Karnataka election

With 7 MLAs, Muslim representation in Karnataka Assembly falls to lowest in 10 years

All the seven Muslim members who won are from Congress.

The 224-member Karnataka Assembly will have only seven legislators from the Muslim community, which forms 13% of the State’s population. Incidentally, all winners are from the Congress party.

This is the lowest Muslim representation in Karnataka Assembly in the last 10 years. In 2008, the Assembly had nine Muslim members. The number had gone up to 11 in 2013, nine of which were from the Congress and two from the Janata Dal (Secular).

The highest Muslim representation of 16 legislators was in 1978 and the lowest of two Muslims was in 1983 during Ramakrishna Hegde’s chief ministership.

This time, the Congress fielded 17 Muslim candidates while the Janata Dal (Secular) gave tickets to eight Muslims. Asaduddin Owaisi’s All India Majlis-e-Ittehadul Muslimeen offered its support to the JD(S). The Social Democratic Party of India, the political arm of the hardline Islamist organisation, the Popular Front of India, contested three seats. The Bharatiya Janata Party did not field any Muslim candidate.

2018 winners

  1. Kaneez Fatima, the sole Muslim woman to have won, defeated Chandrakant Patil of Bhartiya Janata Party by 5,940 votes in the Gulbarga Uttar constituency. Her husband late Qamar Ul Islam had won the seat in 2013.
  2. Zameer Ahmed Khan recorded the biggest victory margin among Muslim candidates to win the Chamrajpet constituency in Bangalore city.
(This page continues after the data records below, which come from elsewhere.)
1. BeInAlTe4 (#82): HSE computed smallest direct band-gap energy Eg,dir 1.93 eV, theoretical density 5.12 g cm⁻³
2. NiCoOF3 (Pmn21): r2SCAN+U maximum on-site magnetic moment 2.83 Bohr magnetons, magnetisation μ0M 0.00 T, energy advantage of parallel spin alignment over the best alternative arrangement -141.9 meV per magnetic atom
3. Mo4FeNiB4 (#128): r²SCAN volume per atom 10.4 Å³ per atom
4. BeB2O4 (#31): GGA-PBE volume per atom 7.2 Å³ per atom
5. Rb2PtAs2 (#63): r²SCAN theoretical density 5.18 g cm⁻³, decomposition energy ΔEd (compound minus competing phases) -13 meV atom⁻¹, cohesive energy Ec 3.20 eV per atom
6. TlAg5Se3 (#125): r²SCAN volume per atom 22.1 Å³ per atom
7. NaTl2YF6 (Fm-3m): r²SCAN computed Eg 4.97 eV
8. CsVMoCl6 (#156): r2SCAN+rVV10 volume per atom 29.2 Å³ per atom
9. LiVSiO5 (#11): HSE computed Eg 3.56 eV
10. CoV2O6 (I4/mmm): r2SCAN+U theoretical density 1.74 g cm⁻³
11. Mn3AlC (#221): r²SCAN E_f -0.18 eV per atom
12. C14 Ta2Ni3Si: r²SCAN G 129.8 GPa, Young's modulus of elasticity 330 GPa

Computed values

strontium zirconium selenide (SrZrSe₃) (Pnma, #62); HSE06+D3; computed band gap 0.6 eV
Cu16Cd7GeSi8Se24S8 (Cm); r2SCANh; computed band gap 1.7 eV
bismuth copper hafnium oxide (Bi₇Cu₁₆HfO₃₂) (C2, #5); r2SCAN+U; computed band gap 0.0 eV
FeIn₈(PF₆)₇F₆ (P1, #1); r2SCAN; computed band gap 1.8 eV
TbSbTe₃ (R3m, #160); r2SCAN+rVV10 (remark: 4f levels left out); computed band gap 0.9 eV
Ga₂(SO₄)(TeO₃)(OH)₂ (P2₁/m, #11); DD-RSH-CAM with spin-orbit coupling; computed band gap 7.8 eV
thallium strontium chloride (TlSrCl₃) (Pnma, #62); r2SCAN; computed band gap 4.7 eV
CaZr(BO₃)₂ (R-3, #148); PBE0; computed band gap 7.1 eV
ytterbium silicide (Yb₅Si₃) (P6₃/mcm, #193); r2SCAN; computed band gap 0.0 eV
AsTe5 (Cmmm); r2SCAN+rVV10; computed band gap 0.0 eV
Ca₁₆TiGe₁₅N₃₂ (I-4, #82); r2SCANh; computed band gap 4.2 eV
GaAlAsP (R3m, #160); HSE06; computed band gap 2.1 eV
BiSb (R3m); r2SCAN+D4 (remark: without spin-orbit coupling); computed band gap 0.0 eV
Pb₇Al₁₆SbTe₃₂ (I422, #97); HSEsol; computed band gap 0.0 eV
ThCu₂Ga₂ intermetallic (P4/nmm, #129); r2SCAN; computed band gap 0.0 eV
magnesium zinc oxide (Mg₅ZnO₆) (C2/m, #12); HSE06; computed band gap 5.5 eV
LiMg2GaTe4 (I-42m); DD-r2SCANH with spin-orbit coupling; computed band gap 2.9 eV
CsCOF₃ (P2₁/c, #14); DD-RSH-CAM with spin-orbit coupling; computed band gap 12.0 eV
gadolinium chromium oxide (GdCrO₃) (Pnma, #62); r2SCAN+U+rVV10; computed band gap 3.0 eV [lab value: band gap = 3.21 eV (powder, UV-Vis diffuse reflectance)]
Ga₈AsP₇ (F-43m, #216); HSE06; computed band gap 2.1 eV
bismuth scandium telluride (BiScTe₃) (R3m, #160); r2SCAN; computed band gap 1.3 eV
CuBC4N4 (P-43m); HSE06; computed band gap 4.8 eV
silver indium tin selenide (AgInSnSe₄) (I-4, #82); DD-r2SCANH with spin-orbit coupling; computed band gap 1.7 eV [lab value: AgInSnSe4 (tetragonal): band gap = 0.94 eV]
ThP2 (Pnma); r2SCAN; computed band gap 0.0 eV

DFT results

When Ti3Al (P63/mmc) is calculated with DFT-r2SCAN, the net magnetic moment is 0.00 μB/atom.
When Cu3Sb (Fm-3m) is calculated with DFT-r2SCAN, the net magnetic moment is 0.00 μB/atom.
When Cs2K2Au2O (I4/mmm) is calculated with DFT-r2SCAN, the net magnetic moment is 0.00 μB/atom.
We ran DFT-r2SCAN on K2RhHfO6 (Fm-3m) and found that its largest atomic moment is 1.07 μB, its magnetisation is 0.00 T, its size of the spin polarisation at Fermi level is 0.0 % and its lead of parallel spins over the best other order is -72.6 meV per magnetic atom.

Simulation summary

NiLa2Ba2Te2O12 in R-3, rhombohedral, neutral missing La atom, 38-atom cell
functional: DFT (r2SCAN)
avg. 1NN radial relaxation around the defect (+ outward, − inward): 0.168 Å
largest host-atom relaxation distance: 0.256 Å

SiBiTe3 in P-31m, trigonal
functional: DFT-LDA
average volume per atom: 32 Å3/atom

Hg2U in P6/mmm, hexagonal
functional: MACE-MPA-0 (machine-learned potential)
average volume per atom: 23 Å3/atom
measured: volume = 23.00 Å³/atom (diffraction)

SrMg6Al2 in P4/mmm
functional: DFT (r2SCAN)
a-axis length: 4.617 Å
lattice constant c: 10.28 Å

First-principles data

Ru substituting for Ni at the Σ5 (310)[001] symmetric tilt grain boundary in NiAl with the CsCl structure, one solute atom per 0.78 nm²; DFT-r2SCAN (remark: not checked against measurements); energy of the solute at its most stable segregation site minus that on a substitutional site in bulk NiAl -0.40 eV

DFT results

AgSbSr (P-6m2)
functional: GGA-PBEsol
remark: doubtful: two programs disagree under PBEsol
resistivity from phonons at 300 K (along c): 109.4 μΩ cm
electron-phonon coupling constant λ: 0.216

Ge2IrMg4Pd (P-6m2)
functional: r²SCAN
remark: doubtful
resistivity from phonons at 300 K (along c): 395.0 μΩ cm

First-principles data

Formula; Symmetry; Case; Method; Minimum Cl–Cl nearest-neighbor distance [Å]; Minimum interatomic distance r_min for Cl-N pairs [Å]; Minimum interatomic distance r_min for Cl-Zr pairs [Å]; Minimum N–N nearest-neighbor distance [Å]; Minimum interatomic distance r_min for N-Zr pairs [Å]; Minimum Zr–Zr nearest-neighbor distance [Å]
cubic ZrN; #225; randomly distributed substitutional Cl on N sites, 5.8 per 100 lattice sites, or 12% of the N sites; PBEsol; 2.88; 2.99; 2.39; 3.08; 2.08; 2.79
{"formula": "ordered Rb0.5K0.5Br0.5I0.5", "sg": "P4/mmm", "case": "(110) facet, 6.9 Å thin film", "xc": "MACE-MPA-0 (machine-learned potential)", "specific surface energy [J/m²]": 0.1}
{"formula": "CuAl4", "sg": "I4/mmm", "case": "(110) facet, 8.0 Å thin film", "xc": "PET-MAD-S 1.6 (machine-learned potential)", "specific surface energy [J/m²]": 1.3}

First-principles data

W-Ni compound WNi8 in I4/mmm, tetragonal | HSE06 | calculated energy band gap 0.00 eV
antiperovskite OPbSr3 | HISS+SOC (remark: doubtful: the k-points may have missed a band edge, or a crossing of bands) | calculated energy band gap 0.16 eV
SbScSnTe4 in R3m, rhombohedral | HSE06 | calculated energy band gap 0.60 eV
As3Ga5Sb2 in I-4m2, tetragonal | HSE06 | calculated energy band gap 0.86 eV [measured: GaAs0.6Sb0.4 (alloy, F-43m): band gap 0.95 eV (298 K, E0 transition; flash-evaporated films and bulk samples, optical measurement)]
GeS4Se6Sn4 in P3m1, trigonal | LDA (remark: doubtful: the gap is so narrow that the bands may be crossed or inverted) | calculated energy band gap 0.05 eV
Br4Cl2Rb2Ti in C2/m, monoclinic | HISS | calculated energy band gap 3.27 eV
HgBeC4N4S4 in I-4 | HSE06 | calculated energy band gap 3.66 eV
AlAs3In3Sb in Cm, monoclinic | r2SCAN | calculated energy band gap 0.21 eV
zincblende gallium nitride in F-43m, cubic, under 3 GPa pressure | HSE06 | calculated energy band gap 3.11 eV [measured: GaN (zincblende, F-43m) at ambient pressure: band gap 3.28 eV (0 K)]
La-Hf-Rh compound LaHfRh2 in P4/mmm, tetragonal | LDA | calculated energy band gap 0.00 eV
Mg3CdSe4 in R-3m | HSE06 | calculated energy band gap 1.91 eV
In4NAs2Bi in I-4 | HSE06 | calculated energy band gap 0.00 eV
Ir-Pd compound IrPd7 in Fm-3m, cubic | r2SCAN | calculated energy band gap 0.00 eV
Cd7Se4Te3 in R3m, rhombohedral | HSE06 | calculated energy band gap 0.00 eV
Sc-Zn compound ScZn5 in F-43m, cubic | HISS | calculated energy band gap 0.00 eV
Ba3BeN2O in P4/mmm, tetragonal | LAK | calculated energy band gap 0.86 eV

The former JD(S) legislator, who defected to Congress in March this year, defeated M Lakshminarayana of BJP by 33,137 votes. 
  3. Tanveer Sait, primary and secondary education minister in the outgoing Siddaramaiah cabinet, won the Narasimharaja constituency for the fifth time on the trot, defeating Sandesh Swamy of BJP by 18,127 votes.
  4. UT Abdul Khader, minister for food, civil supplies and consumer affairs in the Siddaramaiah cabinet, won from the Mangalore constituency defeating Santosh Kumar Rai of BJP by 19,737 votes. 
  5. NA Haris won from Shantinagar, beating K Vasudevamurthy by 18,205 votes.
  6. Veteran Roshan Baig won the Shivajinagar constituency, defeating BJP leader Katta Subramanya Naidu by 15,040.
  7. Rahim Khan defeated Suryakanth Nagmarpally of BJP by 10,245 votes to retain Bidar seat.

It is believed that the Siddaramiah’s pro-minority image helped Muslim candidates tide over the constituency-level anti-incumbency factor.

2018 losers

Prominent among losing leaders included incumbent legislators Fairooz Nuruddin Saith of Congress, who lost to Anil S Benake of BJP in Belgaum Uttar by 17,240 votes.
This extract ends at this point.